「その道を紅く染めて」 (Sonomichi o akaku somete)
“Stain the Road Crimson”
Last week, I went on a great spiel about the development history of Utawarerumono and depth that lies beneath this anime adaptation. It’s important, I feel, for any viewers walking into Utawarerumono: Futari no Hakuoro to fully understand that there are three whole videogames behind this thing, that its developers care a great deal about the title, and that they, evidently, expect their audience to care at a similar level as well. As will become increasingly apparent, there is a lot of exposition and characterisation that has been done and will not be revisted and if you are not already properly invested then Utawarerumono is not going to pay any dividends to you. It’s too late now for any sort of business pitch and this anime knows it so, quite clearly, it’s not even going to bother.

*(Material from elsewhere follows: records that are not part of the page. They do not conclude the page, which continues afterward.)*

Relaxed structures from a DFT study of CH3NCCH2 adsorbed on Si-terminated MnP-type RhSi(011) (axes b < a < c)

They can include metastable forms and reference structures, such as a clean host or a free molecule. Learned potentials proposed many of the starting structures, and made any amorphous part.

A slab (C3H5NRh48Si48), relaxed in rev-vdW-DF2 with the first 48 atoms held:
105
Lattice="13.2151 0 0 -5.5688 11.9845 0 0 0 25" pbc="T T F"
Si 12.645 1.027 6
Si 5.431 1.414 6
Si 7.949 4.023 6
Si 0.735 4.41 6
Si 3.253 7.019 6
Si 9.255 7.406 6
Si -1.443 10.016 6
Si 4.559 10.403 6
Rh 10.353 0.718 6.726
Rh 1.421 2.201 6.726
Rh 5.657 3.714 6.726
Rh 9.94 5.197 6.726
Rh 0.961 6.71 6.726
Rh 5.244 8.194 6.726
Rh -3.735 9.707 6.726
Rh 0.548 11.19 6.726
Rh 3.475 0.243 6.992
Rh 7.711 1.756 6.992
Rh -1.221 3.239 6.992
Rh 3.015 4.752 6.992
Rh 7.298 6.235 6.992
Rh -1.681 7.748 6.992
Rh 2.602 9.231 6.992
Rh 6.838 10.744 6.992
Si 3.701 2.543 7.718
Si 9.702 2.93 7.718
Si -0.995 5.539 7.718
Si 5.006 5.926 7.718
Si 7.524 8.535 7.718
Si 0.31 8.922 7.718
Si 2.828 11.531 7.718
Si -4.386 11.918 7.718
Si 0.161 2.173 8.795
Si 6.162 2.559 8.795
Si 8.68 5.169 8.795
Si 1.466 5.556 8.795
Si 3.984 8.165 8.795
Si -3.23 8.552 8.795
Si -0.712 11.161 8.795
Si 5.289 11.548 8.795
Rh 6.848 0.35 9.521
Rh 11.084 1.863 9.521
Rh 2.152 3.346 9.521
Rh 6.388 4.859 9.521
Rh -2.544 6.343 9.521
Rh 1.692 7.856 9.521
Rh 5.975 9.339 9.521
Rh -3.004 10.852 9.521
Rh 4.224 1.395 9.732
Rh -0.454 4.397 9.693
Rh 3.744 5.918 9.735
Rh 8.049 7.385 9.731
Rh -0.951 8.91 9.729
Rh 3.35 10.387 9.737
Rh 7.565 11.911 9.734
Rh 8.455 2.957 9.772
Si 10.492 4.095 10.415
Si 9.127 0.705 10.498
Si 1.928 1.081 10.475
Si 4.416 3.704 10.478
Si -0.271 6.697 10.489
Si 5.755 7.074 10.48
Si 8.249 9.697 10.478
Si 1.055 10.068 10.486
Si 5.604 0.439 11.668
Si 11.663 0.797 11.71
Si 0.907 3.453 11.653
Si 6.949 3.747 11.664
Si 9.466 6.409 11.692
Si 2.295 6.78 11.672
Si 4.733 9.449 11.666
Si -2.386 9.762 11.661
Rh -1.398 3.152 12.126
Rh 7.684 1.529 12.235
Rh -1.689 7.554 12.249
Rh 3.301 0.155 12.256
Rh 3 4.569 12.263
Rh 7.133 6.134 12.251
Rh 2.432 9.148 12.263
Rh 6.828 10.562 12.262
Rh 9.161 4.056 12.424
Rh 0.697 1.156 12.485
Rh 4.986 2.619 12.495
Rh 0.303 5.613 12.499
Rh 4.534 7.151 12.495
Rh 8.833 8.61 12.489
Rh -0.168 10.139 12.499
Rh 4.136 11.622 12.529
Si 2.685 2.333 13.041
Si 5.22 4.937 13.044
Si 6.536 8.32 13.02
Si -4.16 10.923 13.031
Si 0.521 7.919 13.06
Si 1.82 11.324 13.077
Si 9.907 1.93 13.212
Si -1.974 5.291 13.199
C 9.669 4.008 14.435
N 9.909 2.759 14.849
H 9.686 6.101 14.935
C 10.287 5.185 14.986
H -2.337 5.101 15.908
H 11.65 2.562 16.043
C 10.559 2.413 16.111
H 10.361 1.355 16.325
H 10.159 3.027 16.929

A slab (C3H5NRh48Si48), relaxed in rev-vdW-DF2 with the first 48 atoms held:
105
Lattice="13.2151 0 0 -5.5688 11.9845 0 0 0 25" pbc="T T F"
Si 12.645 1.027 6
Si 5.431 1.414 6
Si 7.949 4.023 6
Si 0.735 4.41 6
Si 3.253 7.019 6
Si 9.255 7.406 6
Si -1.443 10.016 6
Si 4.559 10.403 6
Rh 10.353 0.718 6.726
Rh 1.421 2.201 6.726
Rh 5.657 3.714 6.726
Rh 9.94 5.197 6.726
Rh 0.961 6.71 6.726
Rh 5.244 8.194 6.726
Rh -3.735 9.707 6.726
Rh 0.548 11.19 6.726
Rh 3.475 0.243 6.992
Rh 7.711 1.756 6.992
Rh -1.221 3.239 6.992
Rh 3.015 4.752 6.992
Rh 7.298 6.235 6.992
Rh -1.681 7.748 6.992
Rh 2.602 9.231 6.992
Rh 6.838 10.744 6.992
Si 3.701 2.543 7.718
Si 9.702 2.93 7.718
Si -0.995 5.539 7.718
Si 5.006 5.926 7.718
Si 7.524 8.535 7.718
Si 0.31 8.922 7.718
Si 2.828 11.531 7.718
Si -4.386 11.918 7.718
Si 0.161 2.173 8.795
Si 6.162 2.559 8.795
Si 8.68 5.169 8.795
Si 1.466 5.556 8.795
Si 3.984 8.165 8.795
Si -3.23 8.552 8.795
Si -0.712 11.161 8.795
Si 5.289 11.548 8.795
Rh 6.848 0.35 9.521
Rh 11.084 1.863 9.521
Rh 2.152 3.346 9.521
Rh 6.388 4.859 9.521
Rh -2.544 6.343 9.521
Rh 1.692 7.856 9.521
Rh 5.975 9.339 9.521
Rh -3.004 10.852 9.521
Rh 4.224 1.388 9.72
Rh 8.44 2.921 9.73
Rh -0.471 4.391 9.733
Rh 8.05 7.385 9.729
Rh -0.951 8.909 9.731
Rh 3.349 10.383 9.733
Rh 7.571 11.911 9.737
Rh 3.739 5.912 9.756
Si 4.439 3.71 10.442
Si 9.121 0.709 10.479
Si 1.94 1.079 10.472
Si 10.444 4.081 10.477
Si -0.269 6.698 10.478
Si 5.78 7.064 10.452
Si 8.253 9.694 10.487
Si 1.059 10.065 10.484
Si 2.295 6.793 11.643
Si 5.607 0.435 11.658
Si 11.691 0.78 11.66
Si 0.931 3.421 11.667
Si 6.973 3.804 11.698
Si 9.428 6.452 11.666
Si 4.747 9.461 11.669
Si -2.385 9.768 11.667
Rh -1.384 3.156 12.249
Rh 3.3 0.148 12.252
Rh 7.697 1.58 12.25
Rh 2.986 4.567 12.294
Rh 7.128 6.145 12.263
Rh -1.678 7.559 12.265
Rh 2.448 9.151 12.271
Rh 6.837 10.559 12.27
Rh 5.004 2.618 12.382
Rh 4.529 7.143 12.401
Rh 0.703 1.146 12.464
Rh 9.226 4.16 12.496
Rh 0.326 5.623 12.494
Rh 8.839 8.626 12.505
Rh -0.154 10.143 12.506
Rh 4.133 11.631 12.504
Si 9.928 1.952 13.033
Si -1.983 5.327 13.032
Si 0.546 7.933 13.046
Si 6.523 8.312 13.04
Si 1.836 11.33 13.043
Si -4.148 10.928 13.063
Si 2.704 2.284 13.159
Si 5.247 4.944 13.245
C 3.18 4.332 14.326
N 2.785 3.135 14.767
C 4.207 5.133 14.979
H 4.02 6.217 14.982
H 4.598 4.777 15.943
C 3.051 2.601 16.1
H 4.098 2.269 16.195
H 2.393 1.738 16.262
H 2.842 3.362 16.864

A slab (C3H5NRh48Si48), relaxed in rev-vdW-DF2 with the first 48 atoms held:
105
Lattice="13.2151 0 0 -5.5688 11.9845 0 0 0 25" pbc="T T F"
Si 12.645 1.027 6
Si 5.431 1.414 6
Si 7.949 4.023 6
Si 0.735 4.41 6
Si 3.253 7.019 6
Si 9.255 7.406 6
Si -1.443 10.016 6
Si 4.559 10.403 6
Rh 10.353 0.718 6.726
Rh 1.421 2.201 6.726
Rh 5.657 3.714 6.726
Rh 9.94 5.197 6.726
Rh 0.961 6.71 6.726
Rh 5.244 8.194 6.726
Rh -3.735 9.707 6.726
Rh 0.548 11.19 6.726
Rh 3.475 0.243 6.992
Rh 7.711 1.756 6.992
Rh -1.221 3.239 6.992
Rh 3.015 4.752 6.992
Rh 7.298 6.235 6.992
Rh -1.681 7.748 6.992
Rh 2.602 9.231 6.992
Rh 6.838 10.744 6.992
Si 3.701 2.543 7.718
Si 9.702 2.93 7.718
Si -0.995 5.539 7.718
Si 5.006 5.926 7.718
Si 7.524 8.535 7.718
Si 0.31 8.922 7.718
Si 2.828 11.531 7.718
Si -4.386 11.918 7.718
Si 0.161 2.173 8.795
Si 6.162 2.559 8.795
Si 8.68 5.169 8.795
Si 1.466 5.556 8.795
Si 3.984 8.165 8.795
Si -3.23 8.552 8.795
Si -0.712 11.161 8.795
Si 5.289 11.548 8.795
Rh 6.848 0.35 9.521
Rh 11.084 1.863 9.521
Rh 2.152 3.346 9.521
Rh 6.388 4.859 9.521
Rh -2.544 6.343 9.521
Rh 1.692 7.856 9.521
Rh 5.975 9.339 9.521
Rh -3.004 10.852 9.521
Rh 4.223 1.388 9.725
Rh 8.443 2.922 9.735
Rh 8.046 7.383 9.733
Rh -0.947 8.912 9.73
Rh 3.348 10.384 9.74
Rh 7.568 11.909 9.732
Rh -0.463 4.411 9.768
Rh 3.745 5.907 9.76
Si 9.118 0.711 10.482
Si 1.947 1.073 10.471
Si 4.435 3.692 10.467
Si 10.451 4.075 10.497
Si -0.26 6.699 10.503
Si 5.764 7.074 10.473
Si 8.254 9.694 10.481
Si 1.056 10.073 10.486
Si 0.919 3.398 11.623
Si 2.31 6.816 11.625
Si 5.597 0.469 11.664
Si 11.68 0.786 11.655
Si 6.996 3.789 11.669
Si 9.441 6.439 11.67
Si 4.736 9.455 11.667
Si -2.387 9.777 11.666
Rh 3.297 0.157 12.283
Rh 7.696 1.587 12.261
Rh -1.386 3.146 12.29
Rh 2.933 4.599 12.308
Rh 7.134 6.148 12.267
Rh -1.675 7.554 12.251
Rh 2.437 9.16 12.291
Rh 6.833 10.557 12.26
Rh 0.691 1.132 12.431
Rh 4.966 2.64 12.478
Rh 9.234 4.16 12.511
Rh 4.534 7.149 12.476
Rh 8.839 8.618 12.497
Rh -0.163 10.163 12.504
Rh 4.129 11.631 12.502
Rh 0.35 5.595 12.631
Si 0.521 7.962 13.001
Si 6.529 8.328 13.033
Si 1.828 11.344 13.045
Si 9.932 1.945 13.06
Si 5.233 4.926 13.052
Si -1.968 5.326 13.072
Si -4.155 10.928 13.06
Si 2.69 2.292 13.211
C 2.112 4.454 14.197
N 2.138 3.192 14.666
C 1.37 5.528 14.736
H 1.877 6.497 14.765
H 0.707 5.343 15.589
H 0.34 2.796 15.714
C 1.432 2.753 15.865
H 1.717 1.714 16.079
H 1.705 3.383 16.724

A slab (C3H5NRh48Si48), relaxed in rev-vdW-DF2 with the first 48 atoms held:
105
Lattice="13.2151 0 0 -5.5688 11.9845 0 0 0 25" pbc="T T F"
Si 12.645 1.027 6
Si 5.431 1.414 6
Si 7.949 4.023 6
Si 0.735 4.41 6
Si 3.253 7.019 6
Si 9.255 7.406 6
Si -1.443 10.016 6
Si 4.559 10.403 6
Rh 10.353 0.718 6.726
Rh 1.421 2.201 6.726
Rh 5.657 3.714 6.726
Rh 9.94 5.197 6.726
Rh 0.961 6.71 6.726
Rh 5.244 8.194 6.726
Rh -3.735 9.707 6.726
Rh 0.548 11.19 6.726
Rh 3.475 0.243 6.992
Rh 7.711 1.756 6.992
Rh -1.221 3.239 6.992
Rh 3.015 4.752 6.992
Rh 7.298 6.235 6.992
Rh -1.681 7.748 6.992
Rh 2.602 9.231 6.992
Rh 6.838 10.744 6.992
Si 3.701 2.543 7.718
Si 9.702 2.93 7.718
Si -0.995 5.539 7.718
Si 5.006 5.926 7.718
Si 7.524 8.535 7.718
Si 0.31 8.922 7.718
Si 2.828 11.531 7.718
Si -4.386 11.918 7.718
Si 0.161 2.173 8.795
Si 6.162 2.559 8.795
Si 8.68 5.169 8.795
Si 1.466 5.556 8.795
Si 3.984 8.165 8.795
Si -3.23 8.552 8.795
Si -0.712 11.161 8.795
Si 5.289 11.548 8.795
Rh 6.848 0.35 9.521
Rh 11.084 1.863 9.521
Rh 2.152 3.346 9.521
Rh 6.388 4.859 9.521
Rh -2.544 6.343 9.521
Rh 1.692 7.856 9.521
Rh 5.975 9.339 9.521
Rh -3.004 10.852 9.521
Rh 4.227 1.393 9.731
Rh 8.441 2.918 9.732
Rh -0.474 4.391 9.733
Rh 3.748 5.918 9.735
Rh 8.044 7.376 9.716
Rh -0.951 8.913 9.73
Rh 3.352 10.383 9.733
Rh 7.562 11.906 9.752
Si 8.259 9.701 10.438
Si 9.122 0.707 10.475
Si 1.956 1.071 10.457
Si 4.43 3.704 10.486
Si 10.451 4.072 10.484
Si -0.272 6.702 10.478
Si 5.765 7.072 10.484
Si 1.052 10.073 10.478
Si 11.685 0.801 11.646
Si 5.606 0.459 11.666
Si 0.926 3.474 11.667
Si 7.008 3.781 11.67
Si 9.426 6.42 11.656
Si 2.303 6.773 11.661
Si 4.762 9.405 11.667
Si -2.422 9.79 11.696
Rh -1.701 7.569 12.247
Rh 3.307 0.16 12.273
Rh 7.712 1.566 12.263
Rh -1.374 3.158 12.267
Rh 3.013 4.567 12.271
Rh 7.122 6.138 12.268
Rh 2.441 9.147 12.251
Rh 6.808 10.565 12.285
Rh 0.704 1.158 12.413
Rh 8.808 8.587 12.373
Rh 5.014 2.633 12.501
Rh 9.239 4.145 12.508
Rh 0.308 5.64 12.503
Rh 4.527 7.139 12.469
Rh -0.169 10.15 12.498
Rh 4.144 11.611 12.487
Si 9.937 1.935 13.047
Si 2.698 2.322 13.046
Si -1.988 5.336 13.045
Si 0.535 7.944 13.03
Si 1.838 11.318 13.031
Si 5.243 4.932 13.063
Si 6.531 8.28 13.229
Si -4.154 10.947 13.154
C 7.018 10.315 14.324
N 8.222 10.687 14.773
H 5.11 9.464 14.864
C 6.193 9.308 14.951
H 6.495 8.9 15.924
H -4.112 9.318 16.133
C -4.463 10.363 16.094
H -3.612 11.025 16.297
H 7.985 10.515 16.865

A slab (C3H5NRh48Si48), relaxed in rev-vdW-DF2 with the first 48 atoms held:
105
Lattice="13.2151 0 0 -5.5688 11.9845 0 0 0 25" pbc="T T F"
Si 12.645 1.027 6
Si 5.431 1.414 6
Si 7.949 4.023 6
Si 0.735 4.41 6
Si 3.253 7.019 6
Si 9.255 7.406 6
Si -1.443 10.016 6
Si 4.559 10.403 6
Rh 10.353 0.718 6.726
Rh 1.421 2.201 6.726
Rh 5.657 3.714 6.726
Rh 9.94 5.197 6.726
Rh 0.961 6.71 6.726
Rh 5.244 8.194 6.726
Rh -3.735 9.707 6.726
Rh 0.548 11.19 6.726
Rh 3.475 0.243 6.992
Rh 7.711 1.756 6.992
Rh -1.221 3.239 6.992
Rh 3.015 4.752 6.992
Rh 7.298 6.235 6.992
Rh -1.681 7.748 6.992
Rh 2.602 9.231 6.992
Rh 6.838 10.744 6.992
Si 3.701 2.543 7.718
Si 9.702 2.93 7.718
Si -0.995 5.539 7.718
Si 5.006 5.926 7.718
Si 7.524 8.535 7.718
Si 0.31 8.922 7.718
Si 2.828 11.531 7.718
Si -4.386 11.918 7.718
Si 0.161 2.173 8.795
Si 6.162 2.559 8.795
Si 8.68 5.169 8.795
Si 1.466 5.556 8.795
Si 3.984 8.165 8.795
Si -3.23 8.552 8.795
Si -0.712 11.161 8.795
Si 5.289 11.548 8.795
Rh 6.848 0.35 9.521
Rh 11.084 1.863 9.521
Rh 2.152 3.346 9.521
Rh 6.388 4.859 9.521
Rh -2.544 6.343 9.521
Rh 1.692 7.856 9.521
Rh 5.975 9.339 9.521
Rh -3.004 10.852 9.521
Rh -0.47 4.388 9.733
Rh 3.745 5.93 9.721
Rh 8.045 7.389 9.725
Rh -0.946 8.918 9.739
Rh 3.351 10.388 9.733
Rh 7.573 11.909 9.738
Rh 4.243 1.424 9.779
Rh 8.434 2.897 9.801
Si 4.421 3.751 10.439
Si 9.12 0.696 10.514
Si 1.939 1.071 10.509
Si 10.466 4.079 10.474
Si -0.266 6.698 10.479
Si 5.754 7.08 10.489
Si 8.252 9.695 10.485
Si 1.069 10.052 10.469
Si 5.619 0.385 11.627
Si 6.996 3.819 11.628
Si 11.715 0.795 11.664
Si 0.941 3.44 11.669
Si 9.439 6.457 11.657
Si 2.327 6.747 11.664
Si 4.755 9.442 11.67
Si -2.387 9.786 11.672
Rh 3.045 4.537 12.243
Rh 7.143 6.16 12.233
Rh 2.461 9.114 12.246
Rh 3.314 0.139 12.323
Rh -1.367 3.161 12.264
Rh -1.675 7.567 12.264
Rh 6.831 10.566 12.269
Rh 5.015 2.523 12.427
Rh 0.723 1.165 12.521
Rh 7.632 1.604 12.519
Rh 9.237 4.155 12.476
Rh 0.324 5.611 12.49
Rh 4.544 7.131 12.51
Rh 8.831 8.623 12.5
Rh -0.141 10.118 12.501
Rh 4.134 11.639 12.526
Si -1.989 5.337 13.031
Si 0.561 7.904 13.043
Si 1.868 11.254 13.007
Si 9.964 1.961 13.054
Si 2.724 2.344 13.1
Si 6.534 8.311 13.063
Si -4.154 10.92 13.06
Si 5.24 4.947 13.19
C 5.906 2.808 14.222
C 6.785 1.756 14.63
N 5.873 4.066 14.656
H 6.279 0.802 14.818
H 7.558 1.985 15.375
H 7.739 4.595 15.503
C 6.669 4.568 15.774
H 6.343 5.59 16.008
H 6.53 3.931 16.659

On one level, this is because Utawarerumono is a story that builds on itself. It has a large cast of characters, fighting a geopolitical conflict that has brewed for decades, carrying a will passed down multiple generations, in a continent of multiple cultures that all nonetheless share a single mythology derived from an all-encompasing world mystery. As stories goes, it’s just simply filled with stuff, the kind that is best absorbed over multiple iterations of the IP. And it’s the way of long stories that some concepts become axiomatic – we accept their truth as much out of familarity as anything else and if we didn’t accept them then the story get stuck. It’s like calculus – if we haven’t already taken Algebra 101 it’s going to mean nothing.
On another level, it’s also because Utawarerumono is about war, and it’s hard to discuss war in a critical way without digging into details. Sure, it can portray the mechanics of war or the machinary of war, but Utawarerumono really wants us to feel bad about it. It wants to be more than a glorified news report about war; it wants us to feel for lands razes, the lives upended, the sons killed. Even the fire and death, though objectively horrific and was on some level horrific to watch, has difficulty reaching us on a personal level. I’ll be honest with you, at some point the body count of nameless mooks are . Clone armies clashing just doesn’t really hit home. What Utawarerumono really wants to do is portray grief, and we can’t really feel that grief unless we are in tune with these characters and what they have lost.
This means, though, that everything that doesn’t play into these themes should well be cut, and by that I mean the dinosaur fight. This was, plainly, a legacy of from the videogame. While in the game it served as a worthy gameplay climax, it doesn’t have much purpose as a narrative climax beyond serving as a convenenient karmic end to some third-tier villains. In anime form, it was more or less just a monster-of-the-week on which our cast could take turns unleashing whatever their special attacks are supposed to be (also better in videogame form, by the way). I don’t think we really need an anime in 2022 to be so very 90s.
Instead, we could have spent more time on Maroro, who in this episode serves as the real foil to Oshtor (as I will be calling the character Haku plays). Here is where all that prior characterisation comes into play. Maroro is spoken of as a learned tactician in his own right but we never see him being all that effective at all. The growing implication is that this is because he has neither the appetite nor constitution for war, where his compassion and timidity are at best luxuries and at worst liabilities. By playing Oshtor’s foil, we see that Oshtor is not really wrong; his victory speaks for itself. But Mamoro isn’t really wrong either; Haku doesn’t have the time to mourn his dead friend or hesitate about methods right now, but beneath the mask he actually does very much care. And perhaps more importantly, as an audience, we are supposed to care that he cares, and perhaps mourn for that humanity that is the first casualty of war.
I could definitely feel myself tearing when Maroro accused Oshtor of being cruel. You could feel how deeply he held Oshtor in high esteem and feels a profound sense of grief as well as betrayal when Oshtor essentially resorted to war crimes in order to secure a resounding victory. He is mourning the death of the respected general he once knew, who he believed to be a better person, as well as the death of Haku – who he believes has passed away.
Haku really wants to speak up, and explain the situation. But in order to keep the promise to Oshtor, and protect his one last living relative in Anju, he is bound by his sense of honour and duty to keep the secret.